Special Counsel Jack Smith Wins First Battle In Court

0
1206

A three-judge panel on the 11th Circuit Court of Appeals has ruled in favor of the Justice Department in its push to stop a review by a court-appointed third party known as a special master of items seized from Donald Trump’s southern Florida resort Mar-a-Lago.

These items were taken by investigators amid an ongoing criminal investigation into Trump’s harboring of classified documents after exiting the presidency. The special master’s review, which was only covering unclassified items taken in the search, provided a context for the Trump team to raise challenges about the status of the documents — whether personal or presidential — and any privileges covering them. Although the process was nearing its preordained end, the federal judge filling the arbiter’s role hadn’t issued any new recommendations for individual documents to be blocked from use by investigators. Trump himself originally pushed for the special master’s review, although it hasn’t produced a whole lot for his side beyond a temporary — and now evidently undone — delay. (Trump can still appeal the three-judge panel’s decision.)

In written arguments before the appeals court, the Justice Department cast serious doubts on the notion that personal records seized with a warrant would somehow warrant the rare step of selecting a special master. Isn’t it pretty much a given that a search warrant would sweep up personal records? Isn’t that the whole point? Does Trump think he just gets to evade the legal standards to which everyone else is held because he’s special? Jack Smith, the former department official recently picked as a special counsel for two Trump probes, is leading the documents investigation, and he also weighed in, pushing back in a filing against the Trump team’s usage of a particular past case in its arguments — a past case in which it was the government that proposed a special master and where records were seized from a lawyer, which ordinarily warrants greater care.

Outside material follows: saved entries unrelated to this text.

{"formula": "ZnMgPBr", "sg": "#33", "xc": "hybrid DFT (HSE06)", "theoretical energy gap [eV]": 3.65}
{"formula": "TiSrN2", "sg": "#129", "xc": "r²SCAN+rVV10", "volume per atom [Å³/atom]": 14.4}
{"formula": "NaLi2Ga2O6B", "sg": "#36", "xc": "hybrid DFT (HSE06)", "theoretical energy gap [eV]": 4.17}
{"formula": "CaCu5-type Ni5La", "xc": "DFT (r2SCAN)", "shear elastic modulus [GPa]": 63, "elastic modulus [GPa]": 165, "experiment": "shear modulus 59.2 GPa (ultrasound), Young's modulus 162.8 GPa (0 K, resonant ultrasound)"}
{"formula": "NiWB2(111)", "sg": "#63", "xc": "DFT (r2SCAN)", "work function [eV]": 4.92}
{"formula": "TlBa6Lu2Ta3O18", "sg": "I4/m", "case": "O vacancy", "xc": "the study of a defect in HSE06 (with r²SCAN's lattice and size correction)", "HSE06 donor charge transition level below the conduction band minimum [eV]": 2.00, "depth of the deepest anion vacancy level from the nearest band edge (HSE06) [eV]": 2.00}
{"formula": "Hf5Ge4", "sg": "#62", "xc": "DFT (r2SCAN)", "volume per atom [Å³/atom]": 18.6}
{"formula": "TaUC2(212)", "sg": "#62", "xc": "DFT (r2SCAN)", "surface energy σ [J m⁻²]": 2.63}
{"formula": "Mo15N16", "sg": "Cm", "case": "(11-1) surface", "xc": "DFT (r2SCAN)", "surface energy σ [J m⁻²]": 2.33}
{"formula": "PbGa2Pt6Mg3", "sg": "#139", "xc": "DFT (r2SCAN)", "volume per atom [Å³/atom]": 16.8}
{"formula": "GaFrSiO4", "sg": "#33", "xc": "r²SCANh", "net magnetic moment μ [μB per atom]": 0.00}
{"formula": "Sc2Si2O7", "sg": "#92", "xc": "DFT (r2SCAN)", "bulk elastic modulus [GPa]": 182}
{"formula": "Ta4Ba5O14", "sg": "#38", "xc": "DFT (r2SCAN)", "shear elastic modulus [GPa]": 55, "elastic modulus [GPa]": 146}
{"formula": "Zr24Au10C12PS", "sg": "P21/m", "case": "compare: elements", "xc": "DFT (LDA)", "LDA equilibrium volume [Å³/atom]": 15.96, "LDA-calculated formation enthalpy ΔH_f at 0 K [eV atom⁻¹]": -0.815, "maximum local magnetic moment (LDA) [μB]": 0.00}
{"formula": "NbReO6", "sg": "P21", "xc": "r²SCAN+rVV10", "bulk elastic modulus [GPa]": 55}
{"formula": "AlLiC(0001)", "sg": "#166", "xc": "DFT (r2SCAN)", "E_vac − E_VBM [eV]": 2.56}
{"formula": "L21 AlCrCo2", "xc": "DFT (r2SCAN)", "mass density [g/cm³]": 7.19, "cohesive energy [eV atom⁻¹]": 4.33, "N(E_F) [per eV per atom]": 0.534}
{"formula": "Sn2In3Cu3Pt2Zr5", "sg": "#5", "case": "V_Cu^{0} defect, Cu-rich conditions", "xc": "r²SCAN+rVV10", "formation energy E_f [eV]": 1.94}
{"formula": "Sn2SeS", "sg": "Pmc21", "case": "(110) surface", "xc": "r²SCAN+rVV10", "surface energy σ [J m⁻²]": 0.38}
{"formula": "PbBaS2", "sg": "#14", "xc": "hybrid DFT (HSE06)", "valence band complexity factor N_v*K* from HSE06": 1.7, "smallest principal hole effective mass (HSE06) [m_0]": 0.41, "largest eigenvalue of the HSE06 hole effective mass tensor [m_0]": 0.74, "min[E_VB1(k) − E_VB2(k)] for the top two valence bands near the VBM (HSE06) [eV]": 0.00, "assured valence-band Fermi surface complexity factor N_v*K* from HSE06": 1.7, "assured hole DOS mass m_dh calculated with the HSE06 hybrid functional [m_0]": 0.76}
{"formula": "NiCa2Si3", "sg": "#70", "xc": "DFT-PBEsol", "average vacancy-set energy [eV]": 2.15}
{"formula": "Sn3Pt2PdS3", "sg": "#29", "xc": "hybrid DFT (HSE06)", "theoretical smallest valence-to-conduction band separation at the same k-point [eV]": 0.88, "theoretical band gap including spin-orbit coupling [eV]": 0.78}
{"formula": "Ta6Hf2N9", "sg": "#187", "xc": "DFT (r2SCAN)", "ΔE_f [eV atom⁻¹]": -1.28}
{"formula": "ULiO3F", "sg": "#62", "xc": "r²SCAN+D4", "mass density [g/cm³]": 5.06, "formation energy ΔE_cp relative to the most competing phases [meV atom⁻¹]": 105}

Computed values

[HSE06 ΔSCF on r2SCAN+rVV10 geometries] SiO2 (amorphous, 4.1 surface OH per nm²), C atom (in a molecule with no bond to the surface; bonded to 2 H and 2 C; one of 2 alike) of intact adsorbed BuNH2, surface coverage 0.69 nm⁻² (remark: not checked against measurements; one small patch, and a learned potential made the glass; the surface is metastable, as it has a lower form): core-level C 1s binding-energy shift (relative to C bonded to 2 H and 2 C in gaseous BuNH2, 1.52 and 1.52 Å from its heavy neighbours) = -0.71 eV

* LiO<sub>4</sub>ScTi (space group C2): r2SCANh magnetization M 0.00 μB/atom
* RhPtAg2Cd4 (space group P4/mmm): r2SCAN+rVV10 magnetization M 0.00 μB/atom
* NbO<sub>3</sub>Rb (space group Pm-3m): r2SCANh magnetization M 0.00 μB/atom
* As<sub>2</sub>Li<sub>2</sub>Si (space group P2<sub>1</sub>2<sub>1</sub>2<sub>1</sub>): r2SCAN+rVV10 magnetization M 0.00 μB/atom
* Al<sub>4</sub>ScY (space group F-43m): r²SCAN magnetization M 0.00 μB/atom
* Tb2Ni3Sb4 (space group P-4m2): r²SCAN (remark: 4f moments left out) magnetization M 0.00 μB/atom
* ThV2O6 (space group Cmmm): r2SCAN+U magnetization M 0.22 μB/atom
* EuIO<sub>6</sub>Zn (space group P312): r²SCAN magnetization M 0.67 μB/atom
{"formula": "HgCdPCl2", "sg": "C2/m", "xc": "r²SCAN+rVV10", "valence-band separation Ev1 − Ev2 [eV]": 0.42}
Crystal, Symmetry, Case, Functional, Remark, Result
zinc oxide ZnO, -, "oxygen divacancy (V_O–V_O), charge +1, spin 1/2, about C1 symmetry, nucleus: O with 4 Zn at 1.95 to 1.99 Å, 1.95 Å from the atom with the most spin", r2SCAN on HSE06 geometries, this charge is never the stable one, e²qQ/h for ¹⁷O -0.80 MHz; Voronoi spin population of the atom 0.025 electrons
monoclinic HfO₂, "P2₁/c, #14", "Cr replacing Hf (Cr_Hf), charge -2, spin 2, about C1 symmetry, nucleus: O with 3 Hf at 2.05 to 2.13 Å, 3.31 Å from the atom with the most spin", DD-PBE0 on HSE06 geometries, "the sign means little, as η is near 1", e²qQ/h for ¹⁷O -0.72 MHz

Computed values

Calculations on MgZnO$_2$ (magnesium zinc oxide) [#123] with PET-OMat-S (machine-learned potential) yield an energy of mixing from MgO and ZnO in the Fm-3m structure of -7.157 meV/atom.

1. tetragonal PbTiO3 with a 180° domain wall parallel to (110), held at its room-temperature lattice: LDA on r2SCAN+rVV10 geometries (remark: not checked against measurements; may not be converged with the cell's length) barrier for the whole wall to move one step 80.7 mJ/m²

“The law is clear. We cannot write a rule that allows any subject of a search warrant to block government investigations after the execution of the warrant,” the appeals panel unanimously concluded Thursday. “Nor can we write a rule that allows only former presidents to do so. Either approach would be a radical reordering of our caselaw limiting the federal courts’ involvement in criminal investigations. And both would violate bedrock separation-of-powers limitations. Accordingly, we agree with the government that the district court improperly exercised equitable jurisdiction, and that dismissal of the entire proceeding is required.” It seems predictable Trump would appeal, but it is not a given even the conservatively leaning U.S. Supreme Court will conclude in his favor. Just in recent days, the court declined to block a House financial affairs committee from accessing years of his tax returns — records that were since made available by the Treasury Department, years after the first ask.